Henrick Sales, Co-Executive Director

Henrick “Shoolie” Sales is a spoken word artist, youth advocate, program facilitator, and the founder and creative director of Stay Golden, a grassroots initiative in the Agincourt community that gives young people the ability to share their stories through arts and community engagement. Henrick was a researcher/curator for with the 2020 Block by Block team and alongside Brannavy, helped organize and host the 2020 Beyond the Block Virtual Finale.

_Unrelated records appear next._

{"compound": "trigonal LiNiSSe", "space_group": "P3m1, No. 156", "method": "PET-OMat-S (machine-learned potential)", "volume [Å³/atom]": 15.6}
{"compound": "Ta2Ti2Si3Ge", "space_group": "Pm", "method": "DFT (PBE)", "volume [Å³/atom]": 15.8}
{"compound": "rhombohedral Al4C2Sn", "space_group": "R3m, No. 160", "method": "PBE+D3(BJ)", "volume [Å³/atom]": 15.2}
{"compound": "tetragonal ordered Zr0.25Ti0.75O2", "space_group": "P-4m2, No. 115", "system": "+1.5% uniaxial strain along [001]", "method": "GFN1-xTB (tight binding)", "volume [Å³/atom]": 11.0}
{"compound": "trigonal Tl2MnCoBr6", "space_group": "P-3m1, No. 164", "method": "PET-OMat-S (machine-learned potential)", "volume [Å³/atom]": 30.7}
{"compound": "hexagonal Li3Bi", "space_group": "P63/mmc, No. 194", "method": "DFT (PBEsol)", "volume [Å³/atom]": 20.5}
{"compound": "monoclinic SnSi2O6", "space_group": "C2, No. 5", "system": "-2% uniaxial strain along [001]", "method": "rev-vdW-DF2", "volume [Å³/atom]": 13.7}
{"compound": "hexagonal close-packed Lu", "system": "+1% biaxial strain in the (0001) plane", "method": "DFT (PBEsol)", "volume [Å³/atom]": 28.0, "observed": "unstrained Lu (P63/mmc): volume 29.69 Å³/atom (diffraction)"}
{"compound": "tetragonal ordered Sc0.25Ga0.25Al0.5N", "space_group": "P-42m, No. 111", "method": "PET-OMAD-S+D3(BJ) (machine-learned potential)", "volume [Å³/atom]": 11.4}
{"compound": "rhombohedral Zn3InAlO6", "space_group": "R3m, No. 160", "method": "DFT (PBEsol)", "volume [Å³/atom]": 11.5}
{"compound": "Sr2ZrSnO6", "space_group": "P4/mmm", "system": "at 4 GPa", "method": "DFT (LDA)", "volume [Å³/atom]": 13.1}
{"compound": "β-In2Se3", "space_group": "R-3m, No. 166", "method": "r2SCAN+D3(BJ)", "volume [Å³/atom]": 25.5, "observed": "volume 27.85 Å³/atom (diffraction)"}
{"compound": "rhombohedral ordered Sn0.25Si0.25Ge0.5", "space_group": "R3m, No. 160", "system": "+2% biaxial strain in the (0001) plane", "method": "GFN1-xTB (tight binding)", "volume [Å³/atom]": 26.0}
{"compound": "orthorhombic IrMoO5", "space_group": "Amm2, No. 38", "system": "+2.4% biaxial strain in the (001) plane", "method": "DFT (LDA)", "volume [Å³/atom]": 13.1}
{"compound": "Y3GaP4", "space_group": "Pm-3m", "method": "DFT (r2SCAN)", "volume [Å³/atom]": 22.1}
{"compound": "tetragonal LaYAl2O6", "space_group": "I-42m, No. 121", "system": "-3% uniaxial strain along [001]", "method": "MACE-MPA-0 (machine-learned potential)", "volume [Å³/atom]": 10.7}
{"compound": "SnGe2O3", "space_group": "P4/mmm", "method": "DFT (r2SCAN)", "volume [Å³/atom]": 13.6}
{"compound": "trigonal ordered Sn0.25Si0.75C", "space_group": "P3m1, No. 156", "system": "+1.5% biaxial strain in the (0001) plane", "method": "LAK", "volume [Å³/atom]": 12.2}
{"compound": "tetragonal ordered Zr0.5Ti0.5SnO4", "space_group": "I-4, No. 82", "method": "DFT (PBE)", "volume [Å³/atom]": 11.4}
{"compound": "hexagonal PbCdSSe", "space_group": "P-6m2, No. 187", "system": "at 6 GPa", "method": "PET-OMAD-S+D3(BJ) (machine-learned potential)", "volume [Å³/atom]": 25.8}
{"compound": "rock-salt CsCl", "space_group": "Fm-3m", "method": "DFT (PBE)", "volume [Å³/atom]": 44.3, "observed": "volume 43.24 Å³/atom (diffraction)"}
{"compound": "tetragonal ordered Sr0.5Ba0.5Hf0.5Ti0.5O3", "space_group": "P4/mmm, No. 123", "method": "DFT (r2SCAN)", "volume [Å³/atom]": 13.3}
{"compound": "hexagonal LaHg2", "space_group": "P6/mmm, No. 191", "method": "DFT (PBEsol)", "volume [Å³/atom]": 25.2, "observed": "volume 25.83 Å³/atom (diffraction)"}
{"compound": "Si2CGe", "space_group": "P-4m2", "system": "+1% biaxial strain in the (001) plane", "method": "DFT (PBE)", "volume [Å³/atom]": 15.5}
{"compound": "α-PbF2", "space_group": "Pnma", "method": "DFT (r2SCAN)", "volume [Å³/atom]": 16.0, "observed": "volume 15.91 Å³/atom (diffraction)"}
{"compound": "tetragonal ordered Ba0.5Ca0.5HfO3", "space_group": "P4/mmm, No. 123", "method": "DFT (PBEsol)", "volume [Å³/atom]": 13.9}
{"compound": "BaMgMoWO8", "space_group": "I-4", "method": "PET-OMAD-S (machine-learned potential)", "volume [Å³/atom]": 13.7}
{"compound": "trigonal ordered In0.5Ga0.5Sb", "space_group": "P3m1, No. 156", "system": "-1% biaxial strain in the (0001) plane", "method": "DFT (PBEsol)", "volume [Å³/atom]": 31.1}
{"compound": "orthorhombic ordered GaP0.4As0.4Sb0.2", "space_group": "Imm2, No. 44", "method": "DFT (PBEsol)", "volume [Å³/atom]": 22.7}
{"compound": "Ga2AlP2As", "space_group": "P3m1", "method": "AM05", "volume [Å³/atom]": 21.4}
{"compound": "rhombohedral HgPbO3", "space_group": "R32, No. 155", "system": "+2% biaxial strain in the (0001) plane", "method": "DFT (PBEsol)", "volume [Å³/atom]": 15.1}
{"compound": "rhombohedral MnPbSTe", "space_group": "R3m, No. 160", "method": "DFT (r2SCAN)", "remark": "not the ground state", "volume [Å³/atom]": 25.5}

Henrick started as an artist for UNITY charity back in 2011 while in high school. Throughout the years, he has done different creative programs in the communities of Toronto, ranging from spoken word, mental health, creative thinking, and design workshops. He has also been featured and performed in multiple events throughout the city.

Henrick is the 2010 Grand Slam Champion for Bam! The Toronto Youth Slam. He has two poetry books called “Take Me Home” and “Blue Lips.”

Maggie Hutcheson, Lead Curator and Researcher, Block by Block

Maggie Hutcheson is a community-engaged artist, educator, curator and consultant. Over the past 15 years she has collaborated with other artists and Toronto residents to animate oral histories of war, gentrification, homelessness and migration. Maggie has worked with a range of arts and non-arts organizations, including the CBC, Jumblies Theatre, MABELLEarts, Toronto Arts Foundation and York University. In 2011, she co-founded the award-winning Department of Public Memory, an arts collective that commemorates overlooked public institutions in Toronto. Maggie authored the Ontario Arts Council’s recently published handbook on best practices in community-engaged art, has extensive teaching experience and holds a PhD in Environmental Studies.

Maggie grew up in Toronto. Her father immigrated to Montreal from London in 1955. Her mother’s family migrated from Kent (England), Alsace and Bukovina between 1860 and 1910.

Maggie Hutcheson, chef commissaire et chercheuse, Quartier par quartier 

Maggie Hutcheson est une artiste impliquée dans la communauté, une éducatrice, une commissaire et une consultante. Depuis 15 ans, elle collabore avec d’autres artistes et résidents de Toronto afin d’animer des récits de guerre, d’embourgeoisement, d’itinérance et de migration. Maggie a collaboré avec une variété d’organismes artistiques et non artistiques, y compris la CBC, Jumblies Theatre, MABELLEarts, Toronto Arts Foundation et York University. En 2011, elle a cofondé le Department of Public Memory, un collectif de création primé qui commémore les institutions publiques négligées à Toronto. Maggie a écrit le guide sur les meilleures pratiques en art communautaire, récemment publié par le Conseil des arts d’Ontario; elle possède une vaste expérience en enseignement et détient un doctorat en études environnementales.

Maggie a grandi à Toronto. Son père a immigré à Montréal depuis Londres en 1955. La famille de sa mère a migré de Kent (Angleterre), de l’Alsace et de Bucovine entre 1860 et 1910.